Unruly Julie, owned and co-bred in West Virginia by O’Sullivan Farms, comes out of a determined front-running half-length triumph in the Nellie Mae Cox going 1 1/16 miles on the Colonial Downs turf, a year after being beaten a nose in the same spot. Six of her seven career wins have come on the grass.

Augustin Stables lightly raced homebred Mouffy takes a two-race win streak into the All Along, capturing a one-mile optional claiming allowance June 21 at Horseshoe Indiana and the 1 1/16-mile Ellis Park Turf Aug. 27, both since being moved to the grass after the daughter of champion Uncle Mo registered two wins from four starts on dirt.

“Mouffy I think quite a bit of,” trainer Jonathan Thomas said. “True to the Uncle Mos, she’s kind of getting better with age. Once we started to stretch her out on the grass, she found new life. I like the filly quite a bit. She’s starting to get good.”

Jevian Toledo has the call on Mouffy from Post 3.

A three-time All Along winner with Strathnaver (2013), Interrupted (2015) and Tuned (2021), trainer Graham Motion goes after a fourth with the duo of Eidikos and Willakia. Andrew Stone’s British-bred Eidikos came to the U.S. over the winter and is stepping up to stakes company for the first time domestically after placing in four of five allowance races in Kentucky and Maryland.

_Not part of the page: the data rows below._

Computed values

SCAN+rVV10 gives hexagonal TiFeGe (space group P6$_3$/mmc, #194) an electronic DOS in a window of about ±0.2 eV centered on the Fermi energy of 0.756 states/eV per atom.

WC gives trigonal PbNi$_2$F$_6$ (space group P$\bar{3}$1m, #162) (remark: doubtful) a m$_e$* of 2.90 mₑ.

r²SCAN predicts that cubic HfOS (space group P2$_1$3, #198) (-1.5% uniaxial deformation along [001]) has a ρ of 8.255 g/cm^3, an average nearest-neighbor distance of 2.235 angstrom, a d$_{min}$(Hf–first shell) of 2.068 angstrom, a distance from Hf to its farthest first-shell neighbor of 2.078 angstrom and an average transverse strain of 0.481 %.

HISS+SOC predicts that monoclinic C$_2$Cl$_3$N (space group P2$_1$/c, #14) (pressurized to 1.5 GPa) has a m$_e$* of 1.40 mₑ.

HISS predicts that trigonal Rh$_7$Ni$_2$ (space group P$\bar{3}$1m, #162) has a magnetization M of 1.34 Bohr magnetons per atom.

r²SCAN predicts that trigonal RbKPb$_2$P$_2$ (space group P3m1, #156) has a m$_e$* of 0.19 mₑ.

DFT-LDA predicts that La3Ga (space group P4/mmm) has an electronic DOS in a window of about ±0.2 eV centered on the Fermi energy of 1.254 states/eV per atom and an average v$_F$ of 3.536 10⁵ m/s.

r²SCAN gives rhombohedral W$_2$Hf$_3$C$_5$ (space group R$\bar{3}$m, #166) a V/N of 11.5 Å3/atom.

Fitted with blinkers for the first time, the 4-year-old filly broke through with her first North American win Aug. 13 at Laurel Park going 1 1/8 miles, scoring by 2 ¼ lengths as the favorite over next-out winner Stern Chaser.

“I thought she ran really well with the blinkers. I think they really did make a difference. It was definitely a form reversal for her. She’d been steady, but she really stepped up last time,” Motion said. “I actually wasn’t sure she wanted to go that far, but she won very nicely.”

Feargal Lynch will be aboard Eidikos from Post 4.

Stonestreet Stables’ homebred Willakia is also coming off a win, a front-running 6 ¼-length triumph in a 1 1/16-mile allowance July 27 at Colonial. It was the 4-year-old Tapit filly’s first race since late February at Gulfstream Park, and just her fifth overall.

“She’s lightly raced but very talented. Obviously with both these fillies, the chance of getting them black type is really important,” Motion said. “She’s a beautiful filly. I don’t think the mile and an eighth will be a problem for her.”

Motion has had Willakia from the beginning, dating back to her November 2021 debut on the Aqueduct turf. Though her last race came on the front end, she has come from off the pace in each of her other starts.

“She’s always shown a great deal of ability,” Motion said. “Based on the way she ran last time she tends to be fairly close.I would think they have fairly similar styles, to be honest, but neither one of them is fixed to a certain style. I think they’re both pretty adaptable.

Jorge Ruiz rides Willakia from Post 2.

Cedar Hill homebred Myriskyaffair has been worse than third three times in 13 starts for trainer Christophe Clement, running second in the 1 1/8-mile Wonder Again (G3) last spring at Belmont Park. Three of her four starts this year have come on less than firm turf, including a third last out in a 1 3/8-mile optional claiming allowance Aug. 6 at Saratoga.

Full Count Felicia, a last-out winner on the turf at Colonial Aug. 19; Queen Judith, also exiting a win July 1 at Woodbine for U.S. and Canadian Hall of Fame trainer Mark Casse; Eight Danzas, third in the Aug. 21 Mrs. Penny and fourth the Nellie Mae Cox; and Kotyle complete the field.

The All Along is named for the French-bred filly that won the Prix de l’Arc de Triomphe, Rothmans International, Turf Classic and Laurel’s Washington D.C. International in the span of 41 days in 1983 en route to becoming the first foreign-based horse to be voted U.S. Horse of the Year. A winner of nine races and more than $3 million in purses from 21 starts, she was inducted into the National Museum of Racing’s Hall of Fame in 1990.